By the same token, any theory that currently withstands empirical scrutiny can never ultimately proved. Popper’s incredulity is often cited as stating that there can never be progress in science. His theory absolutely allows for progress, it merely assumes that ultimate success is never possible, there will never be a theory that will end in ultimate knowledge of the physical world. In regards to investing, there has never been and will never be a theory that hasn’t been proven wrong. However, in investing, with so much outside of the control of the investor, we must insist that a certain type of failure can only prove it wrong.

For instance, if I were to invest in a stock that was priced at a substantial discount to

value and management was insidiously cooking the books, my theory did not fail, the company was dishonest. This type of failure is tantamount to a scientific experiment incorrectly measuring a theories predictions. Thus, in investing, a good working theory can only provide a probabilistic advantage over the general market, but not a guarantee as would be the case in science.

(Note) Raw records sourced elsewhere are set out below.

Si 17.827 12.914 4.384
C 17.849 14.806 4.414
C 23.173 14.793 4.373
Si 16.081 15.437 4.411
Si 21.41 15.432 4.41
Si 25.105 0.376 4.51
C 14.359 2.191 4.495
C 19.708 2.215 4.508
Si 17.916 2.835 4.506
Si 23.22 2.871 4.451
C 16.123 17.336 4.468
Si 17.92 17.964 4.489
C 23.367 -0.289 4.59
Si 19.799 0.321 4.615
C 17.992 19.859 4.569
C 18.046 -0.32 4.655
Si 14.538 0.298 4.663
C 19.931 -17.96 4.797
Si 18.171 -17.327 4.818
C 16.385 -2.842 4.811
C 21.736 -2.82 4.77
Si 18.143 -2.209 4.764
Si 23.501 -2.176 4.762
C 12.849 -0.366 4.751
C 18.214 -15.44 4.874
Si 16.449 -14.801 4.907
Si 21.79 -14.811 4.877
C 16.469 -12.911 4.937
C 21.816 -12.914 4.907
Si 18.253 -12.288 4.915
Si 23.606 -12.296 4.929
C 18.259 -10.401 4.919
C 23.609 -10.397 4.946
Si 14.707 -9.774 4.947
Si 20.038 -9.768 4.916
C 14.705 -7.892 4.926
C 20.029 -7.872 4.902
Si 18.245 -7.252 4.895
Si 23.595 -7.235 4.935
C 12.928 -5.417 4.945
C 18.223 -5.363 4.858
C 23.583 -5.336 4.891
Si 16.436 -4.736 4.871
Si 21.781 -4.718 4.851
C 27.198 -2.733 4.895
Si 12.874 -2.26 4.882
Si 12.923 -12.269 4.997
C 12.928 -10.395 4.988
Si 25.392 -9.765 4.989
C 9.364 -7.889 5.042
C 25.388 -7.849 4.994
Si 12.93 -7.283 4.963
Si 11.154 -4.836 5.019
Si 27.187 -4.666 4.978
C 11.168 -3.007 5.021
Si 9.364 -9.766 5.056
Si 7.587 -7.275 5.102
Si 28.966 -7.234 5.105
C 7.589 -5.404 5.126
C 28.972 -5.324 5.12
Si 5.828 -4.755 5.183
Si 32.586 -4.729 5.229
C 5.841 -2.869 5.242
Si 7.602 -2.251 5.199
Si 29.018 -2.157 5.215
C 32.634 -2.829 5.295
Si 2.354 -2.209 5.29
Si 34.436 -2.203 5.337
C 7.613 -0.357 5.295
C 2.433 -0.313 5.367
C 34.525 -0.307 5.441
Si 0.673 0.318 5.39
Si 5.928 0.303 5.368
C 29.162 -0.27 5.54
Si 32.783 0.334 5.474
C 6.1 2.188 5.524
Si 4.333 2.831 5.51
C 32.848 2.221 5.581
C 4.387 4.72 5.566
Si 8.003 5.308 5.635
Si 9.8 2.739 5.686
Si 31.102 2.873 5.655
C 9.797 4.652 5.701
C 31.125 4.753 5.702
C 8.008 7.221 5.661
Si 9.793 7.844 5.728
C 27.592 2.371 5.786
Si 29.371 5.428 5.77
C 13.375 7.228 5.837
C 29.376 7.298 5.782
C 9.787 9.754 5.753
C 25.816 9.781 5.838
Si 11.57 10.387 5.82
C 11.569 12.299 5.844
C 10.244 -0.514 5.899
Si 25.834 2.935 5.905
C 15.191 4.713 5.948
C 25.822 4.799 5.881
Si 13.394 5.324 5.879
Si 24.048 5.405 5.925
C 18.722 7.255 5.927
C 24.042 7.285 5.9
Si 15.154 7.863 5.887
Si 20.493 7.886 5.924
Si 25.816 7.91 5.857
C 15.144 9.758 5.882
C 20.486 9.771 5.907
Si 16.926 10.392 5.905
Si 22.262 10.405 5.888
C 16.931 12.291 5.918
C 22.268 12.293 5.889
Si 15.155 12.911 5.904
Si 20.496 12.915 5.916
C 15.178 14.807 5.934
C 20.516 14.803 5.946
C 11.639 2.154 5.955
C 22.363 2.23 6.01
Si 15.237 2.822 6.031
Si 20.577 2.849 6.031
C 20.53 4.736 5.972
Si 18.746 5.361 5.968
Si 18.75 15.436 5.962
C 18.793 17.332 6.018
C 25.952 -0.285 6.053
Si 22.454 0.337 6.117
C 17.039 2.206 6.058
C 15.399 -0.33 6.243
C 20.71 -0.312 6.167
Si 11.869 0.265 6.202
Si 17.148 0.312 6.187
Si 27.587 0.557 6.153
C 17.269 -17.958 6.35
C 19.053 -2.834 6.314
C 24.432 -2.802 6.339
Si 15.492 -2.218 6.349
Si 20.815 -2.2 6.288
Si 26.2 -2.141 6.345
Si 20.836 -17.332 6.351
C 15.551 -15.435 6.447
C 20.886 -15.442 6.405
Si 19.115 -14.807 6.418
C 19.14 -12.913 6.448
Si 20.926 -12.29 6.448
C 17.362 -7.879 6.441
Si 20.916 -7.246 6.438
C 15.563 -5.374 6.428
C 20.897 -5.354 6.397
Si 19.103 -4.729 6.385
Si 24.468 -4.701 6.431
C 13.744 -2.862 6.432
C 13.804 -12.905 6.527
C 24.501 -12.928 6.469
Si 15.586 -12.285 6.485
C 15.592 -10.403 6.483
C 20.931 -10.398 6.458
C 26.287 -10.406 6.537
Si 12.036 -9.77 6.534
Si 17.369 -9.77 6.459
Si 22.713 -9.765 6.478
C 12.033 -7.891 6.514
C 22.706 -7.862 6.471
Si 15.582 -7.259 6.455
Si 26.282 -7.221 6.542
C 26.279 -5.303 6.508
Si 13.782 -4.754 6.468
Si 10.25 -2.317 6.493
C 10.257 -10.389 6.585
Si 28.07 -9.777 6.602
C 28.065 -7.86 6.625
Si 10.252 -7.282 6.574
C 10.249 -5.412 6.578
C 31.673 -5.354 6.744
Si 8.479 -4.783 6.651
Si 29.898 -4.713 6.685
C 8.486 -2.905 6.691
C 29.939 -2.808 6.745
Si 8.666 0.248 6.747
C 3.216 -2.844 6.819
Si 4.997 -2.221 6.804
Si 31.756 -2.2 6.836
C 5.07 -0.327 6.903
Si 3.323 0.312 6.931
C 31.876 -0.301 6.995
Si 35.428 0.323 6.989
C 3.423 2.202 7.028
Si 30.147 0.348 7.065
C 8.847 2.115 7.144
Si 7.05 2.786 7.093
Si 33.748 2.851 7.119
Si 5.303 5.336 7.12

Another element of falsifiability involves necessitating a reliable explanatory mechanism behind making correct predictions. If I were to correctly predict the weather for the next year, I have merely happened upon chance, and however unlikely the outcome, there was no strategy that subserved my predictions. Mystics abound and their methods are unequivocally indescribable- a magician never reveals his trick. By the same token, their prophecies can never be tested because there is no fundamental method to their predictions. Many theories are sufficiently vague that any observable evidence will comport with their predictions. A fortune cookie tends to strike people with amazement, because after all, their predictions are sufficiently vague where almost everyone can relate. In the same way, academics and economists cloak their theories in uncertainty in an effort to immunize themselves from failure. This type of vacuous speculating has predominated economic theory post-2008, for obvious reasons.

To summarize, we can cleanly separate robust theory from speculation, borrowing from Popper’s standard of falsifiability. There are three primary tenants which all explanatory theories share in common.

 

1) They must be sufficiently specific and aim to make particular predictions.

2) They must contain a causal mechanism or explanatory measure that is consistent with incoming evidence.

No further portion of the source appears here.